CUNA Blasts Banker 'Study' Of CU Tax-Exemption

CUNA has slammed a recent study sponsored by the Independent Community Bankers Association that suggested credit unions should be taxed.

The study, which was conducted by the Tax Foundation at the behest of the ICBA, was distributed to congressional offices just as the credit union faithful were gearing up for the Hike The Hill effort during CUNA's GAC.

"It was a crude, heavy-handed attempt to rain on our parade on the Hill," suggested CUNA's John McKechnie. "But the reaction from the Hill has been, 'Banks don't like the credit union tax exemption, so what else is new?' (The study) was stale and not hard to dispute. But it's important for us to set the record straight."

The 14-page response from CUNA refutes four main points posited in the Tax Foundation study:

* CUs should be taxed because their FOM restrictions have been loosened and their service options have grown since the tax exemption was put in place in the 1930s. CUNA argued the exemption is based on the structure of credit unions, not FOM or product and service restrictions.

"Of course credit unions didn't offer credit cards when the Federal Credit Union Act became law in the 1930s-credit cards didn't exist in the 1930s," noted CUNA's Bill Hampel.

Citing Member Benefits

* The CU tax exemption doesn't create any financial benefit for credit union members. CUNA cited copious examples of the way CU members benefit from the tax exemption in the form of lower interest rates on loans, higher interest rates on savings and annual dividends.

"Credit union members benefit by about $6 to $6.5 billion every year as a result of the credit union tax exemption," Hampel added.

* Instead of returning profits to members, credit unions build up net worth for their owners. "Apparently they still don't understand that credit union members are the owners," Hampel quipped. Moreover the "unusual returns" ICBA claims CUs use their tax status to accumulate are actually mandated by federal law under Prompt Corrective Action.

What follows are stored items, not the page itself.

Calculated properties

compound & symmetry & case & functional & remark & result \\
\hline
CH$_{2}$CHCH* → CH$_{2}$CCH* + H* on Al/Rh-terminated RhAl(110) & - & - & harmonic transition-state theory on r2SCAN+rVV10//rev-vdW-DF2 & the same calculation in rev-vdW-DF2 missed its lab check on barriers & 200 °C forward rate constant, log10(k/s⁻¹) 5.4; 300 °C forward rate constant, log10(k/s⁻¹) 6.7; 400 °C forward rate constant, log10(k/s⁻¹) 7.6; log10 of the reverse rate constant in s⁻¹ at 300 °C, per site at unit coverages 1.0 \\
InGaZnO$_{4}$ & P2/m & Se$_\text{O}$ center, Ga and Zn ordered in rows, charge +1, spin 1/2, on the O site with 2 Ga and 2 Zn at a mean 2.03 Å, about Cs symmetry, nucleus: Zn with 4 O at 1.90 to 2.03 Å and 1 Se at 2.51 Å, 2.51 Å from the atom with the most spin & PBEsol on HSE06 geometries & this charge is never the stable one; the isotropic part lacks core polarization & isotropic part of the zinc-67 hyperfine coupling -8.16 MHz; axial hyperfine parameter b(⁶⁷Zn) (where A∥ = a + 2b) 6.10 MHz \\
amorphous In-Zn oxide (In:Zn = 1:5) & - & Zn atom (bonded to 4 O; 3.50 Å from the defect) at an O vacancy holding one H (charge +1; as H on metal; the missing O was bonded to 1 In and 3 Zn; nearest metals Zn at 1.9 Å, Zn at 2.0 Å, In at 2.4 Å, Zn at 2.8 Å and Zn at 3.1 Å) & r2SCAN meta-GGA & such values missed their lab check; a learned potential made the glass & ⁶⁷Zn NQCC (C_Q) 13.9 MHz; quadrupolar asymmetry parameter η$_{Q}$ 0.44 \\
the gas-phase dissociative electron attachment e⁻ + CrO2Br → CrOBr + O⁻ & - & - & r2SCAN-D4//ωB97X-D3(BJ) & not checked against measurements; the double hybrid and the other functionals disagree & thermodynamic threshold (T = 0 K) 3.65 eV \\
transition state 1 in the aqueous-phase Zr–O scission of the ZrO$_{2}$ model cluster Zr(OH)$_{3}$-OZr(OH)$_{3}$ by HBr & - & 3 further explicit waters, etchant at 1 mol/L, its parts already together, a path on which the metal first binds the new group; at this point: Zr-Br forms & ωB97M-V/SMD//B3LYP-D4 & - & WBI of the Zr–O bond to the leaving group 0.56; IAO charge on the central Zr atom 1.77 e; IAO charge q(O) of the leaving atom -0.81 e; forming-bond Zr–Br Wiberg index 0.10 \\
pseudomorphic Os film on Mg(0001) & - & - & DFT (PBEsol) & the same calculation in r2SCAN+rVV10 missed its lab check on wetting & energy per atom to add ML 1, referenced to strain-free bulk metal (negative if wetting) 3.08 eV; energy cost per atom of growing monolayer 2 from strain-free bulk metal 0.76 eV; energy cost per atom of growing monolayer 3 from strain-free bulk metal 0.84 eV; surface energy change Δγ at 1 ML, with the film metal referenced to its bulk 5.64 J m-2; monolayer binding energy per adatom, relative to atoms in vacuum, for the first ML (> 0 if bound) 6.39 eV; overlayer-to-subsurface energy difference per atom, E$_{sub}$ − E$_{surf}$, for the first ML capped by one substrate layer -1.52 eV \\
α-cristobalite SiO2(101) with 4.9 single silanols per nm² & - & etch step (*O)3SiH + HF(g) → (*O)2SiHF + *OH (HF breaking the Si-O back bond), 1.63 nm² cell & r2SCAN+rVV10 & - & Si-F distance at the transition state (a bond that the reaction forms) 1.91 Å; O-H distance at the transition state (a bond that the reaction forms) 1.10 Å; scissile F–H bond length in the transition structure 1.29 angstrom; scissile Si–O bond length in the transition structure 1.79 angstrom; lower limit for the imaginary reaction-coordinate frequency of the activated complex 524 cm-1 \\
AlN(10-10) slab, initially bare, with F surface coverage of 2.2 atoms per square nanometre & - & 0.93 nm² surface cell & HSE06//r2SCAN+rVV10 & - & E$_{vac}$(modified) − E$_{vac}$(unmodified), each relative to the potential deep in the slab 1.19 eV \\
gaseous Mo(NMe2)2⁺ & - & quartet, cation of: bis(dimethylamido)molybdenum & B2GP-PLYP-D3(BJ)//ωB97X-D3(BJ) & the doublet is spin-contaminated, so the true gap may differ much & change in electronic energy from quartet to doublet 0.55 eV \\
Ba$_{2}$MgIr$_{4}$Ge$_{4}$ & Cmcm & r2SCAN-relaxed structure, b < a < c & r2SCAN + SOC & - & ρ₀λ product along a (constant mean free path approximation) 30.6 ×10⁻¹⁶ Ω m²; resistivity–mean free path product for transport along b, constant-λ approximation 172 ×10⁻¹⁶ Ω m²; ρλ along the c axis at constant λ 35.1 ×10⁻¹⁶ Ω m²; ρ$_{0λ}$ from the directionally averaged conductivity in the constant-mean-free-path approximation 44.8 ×10⁻¹⁶ Ω m² \\
gas-phase reaction SnClBr$_{2}$⁻ → SnBr$_{2}$⁻ + Cl & - & - & ωB97M-V//ωB97X-D3(BJ) & not checked against measurements & energy of dissociation at 0 K 4.26 eV \\
reactant complex of the gas-phase oxidative addition Ru(C2H5)Cp(CO) + SiH2Cl2 → Ru(SiH2Cl)(C2H5)CpCl(CO) & - & total electron spin 0 & ωB97X-D3(BJ) & - & entropy with respect to the infinitely separated reactants (298 K, 1 bar) -180.6 J/(mol K); ruthenium–hydrogen interatomic distance for the additional bond joining the reactants 1.60 angstrom; Ru–H Mayer BO (additional inter-reactant bond) 0.61; q$_{Hirshfeld}$ (first reactant fragment) 0.22 e \\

* The CU tax exemption creates a disruption in the marketplace. CUNA suggested that record profits at banks for the last few years indicate there is no such disruption and noted that if a tax exemption for CUs disrupts the market, then so, too, would the Subchapter S tax status for certain banks, with which bankers don't seem to quarrel. ICBA "claims it is desirable public policy to promote financial institution tax equity, but it hypocritically ignores banking institution Subchapter S election-one of the largest and fastest growing tax 'inequities' in the depository institution sector," CUNA wrote. "It similarly neglects to mention that banking lobbyists, including ICBA lobbyists, were recently successful in significantly widening this tax system inequity."

CUNA has distributed its rebuttal of the ICBA/Tax Foundation study to the leagues for their use at the state level, and when Congress returns from its spring recess, CUNA will deliver its paper to every single Congressional office, as well.